What the exercise asks ::
Filter the records down to the lines that hold the word "experiment", and copy each of those lines.

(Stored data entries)
__________________________________________________
MACE-MPA-0 (machine-learned potential) run on RhTi2Si2 (P4/mbm, No. 127) finished: lowest zone-centre optic mode frequency (negative when imaginary) = 84.18 1/cm
HSE12+SOC run on MgBa2F6 (10-10) surface (P-3m1, No. 164), 9.9-Å-thick slab finished: VBM depth below vacuum = 7.73 eV
r2SCAN+rVV10 run on Ni2CaP4 (100) surface (Fddd, No. 70), 3.8-Å-thick slab finished: workfunction = 4.46 eV
r2SCAN run on Na3TaS4 (I-42m), Ca substituting for Na (site 1 of 2), 1 in 15 finished: net spin magnetisation per cell = 1 μB, maximum site-projected spin moment = 0.126 μB
r2SCAN+D3(BJ) run on Fe8S4Te3Se (I4mm, No. 107) finished: DOS within ~0.4 eV of E_F = 0.682 states/eV per atom, mixing enthalpy with respect to P4mm Fe2SSe and P4mm Fe2STe = 1.229 meV atom⁻¹
HSE12s run on carbon nitride imide (HC2N3), (110) slab, 7.7-Å-thick slab finished: electron affinity = 2.97 eV
r2SCAN run on GaNbTiC (P-6m2, No. 187) finished: unit cell dimension a = 3.084 Å, lattice constant c = 13.54 Å
HSE06 run on AgS2 (Pa-3, No. 205), point defect V(S)×, 24-atom cell, S-rich growth conditions (remark: doubtful: it includes the strain energy of another functional's geometry) finished: defect formation enthalpy ΔH_f = 0.99 eV
r2SCAN run on AlNaPH (P6_3mc, No. 186), point defect O(i)×, 72-atom host supercell finished: calculated maximum bandgap in the neighbourhood of the Fermi energy = 2.807 eV, calculated gap between the highest occupied and lowest unoccupied levels = 2.807 eV
HSE06 run on GaAgPt2 (P4/mmm, No. 123), point defect Si(Ga), sublattice concentration 1/8 finished: DOS within ~0.4 eV of E_F = 0.205 states/eV per atom
r2SCAN run on Al6Cu2RuCo3 (I4mm, No. 107) finished: mass per unit volume = 6.448 g/cm³, mean nearest-neighbour distance = 2.486 Å, unit cell dimension a = 4.065 Å, lattice constant c = 17.67 Å, mean bond length at the Ru site for 14-fold coordination = 2.668 Å, mean bond length at the Co site for 14-fold coordination = 2.657 Å
r2SCAN run on PtCo4Fe (P6/mmm, No. 191) finished: compression modulus = 200 GPa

Simulation summary

Within r2SCAN meta-GGA, La2Y3Ru2 [#12] is found to have a volume of 28.1 Å³ per atom.
Cu3TaSe2S2 [#35] was studied in the study of doping limits (r²SCAN, against HSE06's band edges), where its n-type doping limit below the conduction-band bottom equals 0.80 eV, its p-type doping limit above the valence-band top equals -0.34 eV and its higher doping limit equals 0.80 eV.
The (110) surface of HgBeTe2 [I-42d] was studied in r²SCAN+rVV10, where its surface energy equals 0.39 J/m².
Within r²SCAN+U, PrFeGe2O7 [#14] is found to have a free energy of adsorbed OH of 0.87 eV, an overpotential of oxygen evolution of 1.15 V, a free energy of the step from OH to O of 2.38 eV and a distance from 1.6 eV of the free energy of the step from OH to O of 0.78 eV.
TbFe2Al(10-11) [#164] was studied in r2SCAN meta-GGA, where its surface energy equals 1.59 J/m².
A neutral vacant O site in ZnRuO4 [#13] was studied in r²SCAN+U, where its change of the net moment by a vacancy equals 0.00 μB.
Within r²SCAN+rVV10, Hg2SiS4(001) [#121] is found to have a surface energy of 0.30 J/m².
The (110) surface of zinc-blende CdTe [F-43m] was studied in the study of adsorption in HSE06+D4 (starting from r²SCAN+rVV10's structures), where its adsorption energy of CO by HSE06+D4 equals -0.28 eV.
Sr2Sc2O5 [#64] was studied in HSE06 hybrid DFT, where its net moment equals 0.00 μB per atom.
Within r²SCAN+rVV10, CsLaZnTe3 [#63] is found to have a bulk modulus of 20 GPa.
Within r2SCAN meta-GGA, Ag3PdF6 [P21/c] is found to have an energy of formation of -1.32 eV per atom.
Within HSE06, as a correction to r²SCAN+rVV10, Ho4O4S3(100) [#38] (against: Si) (remark: a learned potential puts a cut that couldn't be used 0.09 J/m² lower; 4f levels left out) is found to have an ionisation energy by HSE06 of 5.65 eV and an electron affinity by HSE06 of 2.63 eV.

Computed values

With MACE-MPA-0 (machine-learned potential), we obtain for Pb3ZrTi2O9 (space group Cmm2) a Hill shear modulus of 33.13 GPa and a modulus of elasticity (Hill average) of 85.49 GPa.
Calculations on tetragonal TaVS5 (space group #107) with r²SCAN yield a density of states within about 0.2 eV of the Fermi energy of 0.554 states/eV per atom.
Calculations on orthorhombic Pd3Zn3Al2 (space group #25) (at 3 GPa) with GGA-PBE yield a volume per atom of 14.4 Å³/atom.
With PBE+D3(BJ), we obtain for ZnO (space group P42/mnm) a volume per atom of 12.7 Å³/atom. In the lab, ZnO (P63mc) shows a volume of 11.80 Å³/atom (diffraction).
With GGA-PBE, we obtain for tetragonal WVO4 (space group #119) (on the lattice of TiVO4) a density of states within about 0.2 eV of the Fermi energy of 0.529 states/eV per atom, a spin polarization near the Fermi level of 70.03 % and a largest atomic spin magnetic moment of 1.933 μ_B.
With GGA-PBEsol, we obtain for tetragonal Re3Mn3In2C2 (space group #99) (remark: not the ground state) a net spin moment of 0.65 μB/atom.
With PET-OMAD-S (machine-learned potential), we obtain for K2SeBr6 (space group Fm-3m) (+0.5% biaxial strain in the (001) plane) a strain energy of 0.078 meV per atom and a direction-averaged in-plane stress σ_ip (positive for tension) of 0.086 GPa.
Calculations on zinc-blende InP (space group F-43m) with rSCAN yield a bulk modulus of 69 GPa. As measured, it has a bulk modulus of 71.1 GPa (zincblende, ultrasonic).
Calculations on rutile germanium dioxide with MACE-MPA-0 (machine-learned potential) yield a volume per atom of 9.7 Å³/atom. Measurements on it find a volume of 9.26 Å³/atom (diffraction).
With GFN1-xTB (tight binding), we obtain for SnSi3 (space group Fmm2) (+5.4% shear strain between [100] and [001]) a strain energy of 5.808 meV per atom and a shearing stress of 1.357 GPa.
With r2SCAN+D3(BJ), we obtain for ScB5N6 (space group P-62m) (on the lattice of AlB5N6) a m_e* of 0.70 m_0.
Calculations on hexagonal WMo2SnSe8 (space group #187) with GFN1-xTB (tight binding) (remark: doubtful: it relaxed to a cell whose proportions differ from the given one's by over 8%; without LO-TO splitting) yield a highest phonon wavenumber at q = 0 (without LO–TO splitting) of 292 cm^-1.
{"compound": "filled skutterudite LaOs4Sb12", "method": "optB88-vdW", "longitudinal wave velocity vl [km s⁻¹]": 4.26, "vT [km s⁻¹]": 2.38, "ΘD [K]": 268, "experiment": "Debye temperature 270 K (single crystal, calorimetric, relaxation calorimetry)"}
{"compound": "antifluorite rubidium oxide", "method": "LAK", "average volume per atom [Å³ per atom]": 25.8, "experiment": "volume 25.52 Å³/atom (diffraction)"}
{"compound": "monoclinic K3Ta2AsSe11", "space_group": "#9", "system": "using the r2SCAN-rVV10 relaxed structure", "method": "r2SCAN+rVV10 with independent particles and HSE06's gap, where absorption reaches 1 per μm", "remark": "by direct transitions alone, 0.05 eV above the indirect gap", "calculated Eg (optical) [eV]": 2.02}
{"compound": "C15 LuRh2", "method": "PBEsol", "magnetization M [μB per atom]": 0.00}
{"compound": "C14 TaMn2", "method": "vdW-DF-cx", "average volume per atom [Å³ per atom]": 12.8, "experiment": "volume 13.26 Å³/atom (diffraction)"}
{"compound": "C15 CaAl2", "space_group": "Fd-3m", "method": "OFR2", "a [Å]": 7.942, "experiment": "a = 8.035 Å (MgCu2 type)"}
{"compound": "cubic nickel oxide", "space_group": "#225", "method": "PBE+D3", "remark": "D3 may have made this false", "local spin moment on Ni [Bohr magnetons]": 1.36, "experiment": "ordered moment 2 μB (rock salt, for Ni)"}
{"compound": "B2 ScAl", "method": "PBEsol", "average volume per atom [Å³ per atom]": 18.7}
{"compound": "V2GeC", "space_group": "P63/mmc", "method": "PBE0", "a [Å]": 2.985, "lattice parameter c [Å]": 11.860, "experiment": "a = 3.003 Å (powder, X-ray diffraction)"}
{"compound": "orthorhombic PbAlO(BO3)", "space_group": "#62", "method": "r2SCAN0, Reuss's bound, as under hydrostatic pressure", "bulk modulus B0 [GPa]": 86}
{"compound": "montebrasite (LiAl(PO4)(OH))", "method": "r2SCAN+D4", "ε(0)": 6.8}
{"compound": "rhombohedral potassium metaborate", "space_group": "#167", "method": "HSE06", "a [Å]": 12.779, "lattice parameter c [Å]": 7.441, "experiment": "a = 12.76, c = 7.34 Å (diffraction)"}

Computed values

Compound  Space group  Method  Result
BrIInRb  P4/mmm  r2SCAN+rVV10  number of electrons in occupied 4p states per Rb atom 6.0; band center ε_4p − E_VBM of occupied Rb states -10.72 eV; number of electrons in occupied 5s states per In atom 1.9; band center ε_5s − E_VBM of occupied In states -3.18 eV; number of electrons in occupied 5p states per In atom 0.9; number of electrons in occupied 5p states per I atom 5.5
Cu5Ge2  Cmcm  r²SCAN  ħω_p 7.24 eV; √⟨v_F²⟩ 9.03 ×10⁵ m/s; ρ_0λ product 8.73 ×10⁻¹⁶ Ω m²; lowest Drude plasma frequency 5.92 eV; largest intraband plasma frequency 7.98 eV; figure of merit ρλ along the optimal transport axis 7.29 ×10⁻¹⁶ Ω m²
__________________________________________________
Solution to the problem ::
{"compound": "filled skutterudite LaOs4Sb12", "method": "optB88-vdW", "longitudinal wave velocity vl [km s⁻¹]": 4.26, "vT [km s⁻¹]": 2.38, "ΘD [K]": 268, "experiment": "Debye temperature 270 K (single crystal, calorimetric, relaxation calorimetry)"}
{"compound": "antifluorite rubidium oxide", "method": "LAK", "average volume per atom [Å³ per atom]": 25.8, "experiment": "volume 25.52 Å³/atom (diffraction)"}
{"compound": "C14 TaMn2", "method": "vdW-DF-cx", "average volume per atom [Å³ per atom]": 12.8, "experiment": "volume 13.26 Å³/atom (diffraction)"}
{"compound": "C15 CaAl2", "space_group": "Fd-3m", "method": "OFR2", "a [Å]": 7.942, "experiment": "a = 8.035 Å (MgCu2 type)"}
{"compound": "cubic nickel oxide", "space_group": "#225", "method": "PBE+D3", "remark": "D3 may have made this false", "local spin moment on Ni [Bohr magnetons]": 1.36, "experiment": "ordered moment 2 μB (rock salt, for Ni)"}
{"compound": "V2GeC", "space_group": "P63/mmc", "method": "PBE0", "a [Å]": 2.985, "lattice parameter c [Å]": 11.860, "experiment": "a = 3.003 Å (powder, X-ray diffraction)"}
{"compound": "rhombohedral potassium metaborate", "space_group": "#167", "method": "HSE06", "a [Å]": 12.779, "lattice parameter c [Å]": 7.441, "experiment": "a = 12.76, c = 7.34 Å (diffraction)"}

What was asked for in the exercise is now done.